I go to bed tonight shook from today’s news.
Not because Kobe was such a super star athlete.
Not because everyone knows him.
My heart actually aches for those he leaves behind.
Tomorrow starts a journey his loved ones never asked for or could ever fathom. And they’ll only learn to navigate it as they actually go through it. Grief is darkness. It is confusion. It is silence and abandonment when you are desperate for help.
There is no manual. No right way. Just hold on and let go all at the same time.
The hardest part of grieving as a mom and wife was that it was the hardest thing I’d ever done and I had to do it without the one person I had grown to lean on and confide in. The one person I needed to go to for love and comfort, was gone. It felt like being asked to climb a giant mountain but my limbs weren’t functioning.

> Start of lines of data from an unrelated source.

Surrogate-model predictions

hexagonal NiSb(0001)/cubic LaMg₂(111); ML-predicted r2SCAN+rVV10; ideal work of separation: 3.1 J/m²
trigonal Ti₂O(011̄1)/hexagonal ZrB₂(112̄0); ML-predicted r2SCAN+rVV10; ideal work of separation: 3.6 J/m²
L12 CuAu₃(110)/hexagonal WC(101̄0); ML-predicted r2SCAN+rVV10; ideal work of separation: 2.9 J/m²
Cmcm ScSi(001) on Fm-3m TbN(100); ML-predicted r2SCAN+rVV10 (remark: this method failed a lab check: work of separation); ideal work of separation: 1.5 J/m²
R-3c Ni3C(11-23) on Cmcm ZrSi2(021); ML-predicted r2SCAN+rVV10; ideal work of separation: 4.1 J/m²
rhombohedral KErS₂(0001)/hexagonal ScAl₃C₃(0001); ML-predicted r2SCAN+rVV10; ideal work of separation: 0.5 J/m²
R-3m MgCN2(01-12) on Pna21 CdP2(110); ML-predicted r2SCAN+rVV10; ideal work of separation: 0.4 J/m²
Mg(0001)–SrMoO₃(110) interface; ML-predicted r2SCAN+rVV10 (remark: this method has passed no lab check, and failed one on pairs that react); ideal work of separation: 1.5 J/m²
orthorhombic Hf₃AlN(001)/C49 ZrSi₂(010); ML-predicted r2SCAN+rVV10; ideal work of separation: 3.6 J/m²
hexagonal Dy(101̄0)/tetragonal Ir₃Si(101); ML-predicted r2SCAN+rVV10; ideal work of separation: 4.4 J/m²
cubic CoSi₂(111)/rhombohedral NaScO₂(0001); ML-predicted r2SCAN+rVV10 (remark: this method failed a lab check: work of separation); ideal work of separation: 0.8 J/m²
Sc(0001) on NiGe(111) (MnP structure); ML-predicted r2SCAN+rVV10 (remark: this method has passed no lab check, and failed one on pairs that react); ideal work of separation: 3.5 J/m²
P4/mbm Nb3B2(100) on F-43m GaN(100); ML-predicted r2SCAN+rVV10 (remark: this method failed a lab check: work of separation); ideal work of separation: 4.8 J/m²
cubic PdCu₃(100)/cubic Nb₃Pt(100); ML-predicted r2SCAN+rVV10; ideal work of separation: 4.3 J/m²
tetragonal CsAgO(110)/monoclinic As₂Te₃(001); ML-predicted r2SCAN+rVV10; ideal work of separation: 0.3 J/m²
cubic LaPt₂(111)/orthorhombic BaGeO₃(001); ML-predicted r2SCAN+rVV10 (remark: this method failed a lab check: work of separation); ideal work of separation: 1.2 J/m²
Im-3m Nb(110) on Pmmn TaNi3(010); ML-predicted r2SCAN+rVV10; ideal work of separation: 5 J/m²
antifluorite Ir₂P(100)/half-Heusler YPtSb(110); ML-predicted r2SCAN+rVV10 (remark: this method failed a lab check: work of separation); ideal work of separation: 3.3 J/m²
tetragonal NbP(001)/orthorhombic SrCO₃(101); ML-predicted r2SCAN+rVV10 (remark: this method failed a lab check: work of separation); ideal work of separation: 0.9 J/m²
tetragonal PrOCl(001)/tetragonal Cu₂CdGeSe₄(001); ML-predicted r2SCAN+rVV10; ideal work of separation: 0.4 J/m²
orthorhombic PtSi(100)/hcp Lu(0001); ML-predicted r2SCAN+rVV10; ideal work of separation: 4.3 J/m²
rhombohedral LiPb(112̄0)/orthorhombic Zr₃AlN(021); ML-predicted r2SCAN+rVV10; ideal work of separation: 1.9 J/m²
cubic NiMnSb(110)/cubic ZrRu(110); ML-predicted r2SCAN+rVV10; ideal work of separation: 3.4 J/m²
orthorhombic KCuO₂(010)/trigonal SrGeTeO₆(112̄0); ML-predicted r2SCAN+rVV10; ideal work of separation: 0.4 J/m²
hexagonal Ti(101̄0)/hexagonal Pd₂Ge(112̄1); ML-predicted r2SCAN+rVV10; ideal work of separation: 4.1 J/m²
bcc Li(110)/tetragonal Fe₂B(001); ML-predicted r2SCAN+rVV10; ideal work of separation: 2.6 J/m²
bcc Cr(110)/monoclinic BaBiO₃(111); ML-predicted r2SCAN+rVV10 (remark: this method failed a lab check: work of separation); ideal work of separation: 3.8 J/m²
tetragonal Hf₂Si(001)/B2 PrMg(111); ML-predicted r2SCAN+rVV10; ideal work of separation: 2.6 J/m²
I-42d CuPN2(100) on Fm-3m KCl(100); ML-predicted r2SCAN+rVV10; ideal work of separation: 0.6 J/m²
orthorhombic LaRh(010)/tetragonal TiAl₃(112); ML-predicted r2SCAN+rVV10; ideal work of separation: 2.1 J/m²
tetragonal TiAl₃(112)/tetragonal InBi(102); ML-predicted r2SCAN+rVV10; ideal work of separation: 1.2 J/m²
rhombohedral Bi₃Se₄(0001)/orthorhombic Au₂O₃(110); ML-predicted r2SCAN+rVV10 (remark: this method failed a lab check: work of separation); ideal work of separation: 1.6 J/m²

And I had to be a source of strength for my kids, but I had little strength to give on most days.
All the news coverage brings me to a place of so many feelings and so many memories.
And I just pray.
I pray for God to give strength that only He can give. And that though this mother’s heart might be broken for a season, that it will be mended and healed and that she will rise from these ashes with strength and wisdom and faith and straight up LOVE like she’s never known.
I was thinking tonight about the strength of a woman. The mama’s heart that will not surrender to the heartache this world can and does throw at her. The woman who takes all that was meant to destroy her and her family…and instead surrenders it to God, grows through it, fights through it, prays through it, and in the end USES it to live more full and alive and awake than ever before.
This is my mission. And it’s not one and done. It’s a daily choice to remember my pain, and to live on anyway. To not just survive the loss, but to allow the breaking to produce growth that honors the relationship and time I spent with the one I lost.
Our days are limited. People don’t seem to get it. Even though we get reminders all the time. It’s why I hate gossip and pettiness and drama.
Life is short. What are you doing with your time?